» **WHAT IS NEEDED**:
Where does the word "r²SCAN" show up in the records? Copy every line that has it.

Saved data entries
-----

Formula & Space group & Case & Method & Result \\
\hline
Ge$_{13}$C & I$\bar{4}$m2, no. 119 & ε$_{biax}$ = +2% in the (001) plane & AM05 & average DOS within approximately ±0.4 eV of the Fermi level 0.097 states/eV per atom \\
NbVSe$_5$ & C2, no. 5 & - & PET-OMat-S (machine-learned potential) & Hill shear modulus 26.23 GPa; E$_{Hill}$ 66.47 GPa; Γ-point frequency of the computational cell's topmost phonon branch 255.8 cm-1; ν$_{VRH}$ 0.267; aggregate compressional wave velocity V$_P$ 3.833 km s⁻¹; S-wave velocity of the polycrystalline material 2.160 km s⁻¹ \\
Simulation summary

When HfZrN2 [P4/mmm, tetragonal] is calculated with r²SCAN, the DOS near EF (about ±0.4 eV) is 0.300 states/eV per atom.

We ran GGA-PBEsol on HfSiC2 [Cm, monoclinic] (on the lattice of TiSiC2) (remark: doubtful) and found that its DOS near EF (about ±0.4 eV) is 0.064 states/eV per atom.

When Si7C9 [Pmm2, orthorhombic] (at 0.5 GPa) is calculated with r²SCAN, the DOS near EF (about ±0.4 eV) is 0.051 states/eV per atom.

We ran GGA-PBEsol on YBCO (YBa2Cu3O7) (+3% uniaxial strain along [100]) and found that its DOS near EF (about ±0.4 eV) is 0.394 states/eV per atom and its uniaxial stress σ (positive in tension) is 4.118 GPa.

When ZrTiSiGe [Pm] (-1.6% uniaxial strain along [010]) is calculated with GGA-PBE, the DOS near EF (about ±0.4 eV) is 0.405 states/eV per atom.

When Zr2WSiO8 [R3m, rhombohedral] is calculated with r2SCAN+rVV10 (remark: doubtful: a missing or small moment may come from starting with too little spin, or none), the DOS near EF (about ±0.4 eV) is 0.350 states/eV per atom.

When CuMnSb [I-4m2, tetragonal] (+3% uniaxial strain along [110]) is calculated with GGA-PBEsol, the DOS near EF (about ±0.4 eV) is 0.400 states/eV per atom, the largest single-site spin moment (m_max) is 3.831 Bohr magnetons, the strain-induced change in total energy is 2.629 meV/atom and the uniaxial stress σ (positive in tension) is 1.548 GPa. Experiment gives unstrained CuMnSb (F-43m) an ordered moment of 3.8 μB (single crystal, for Mn, single-crystal neutron diffraction at low temperature).

When W3SnS6Se2 [Pm] is calculated with DFT-LDA, the DOS near EF (about ±0.4 eV) is 0.199 states/eV per atom.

-----

» **REPLY TO THE TASK**:
When HfZrN2 [P4/mmm, tetragonal] is calculated with r²SCAN, the DOS near EF (about ±0.4 eV) is 0.300 states/eV per atom.
When Si7C9 [Pmm2, orthorhombic] (at 0.5 GPa) is calculated with r²SCAN, the DOS near EF (about ±0.4 eV) is 0.051 states/eV per atom.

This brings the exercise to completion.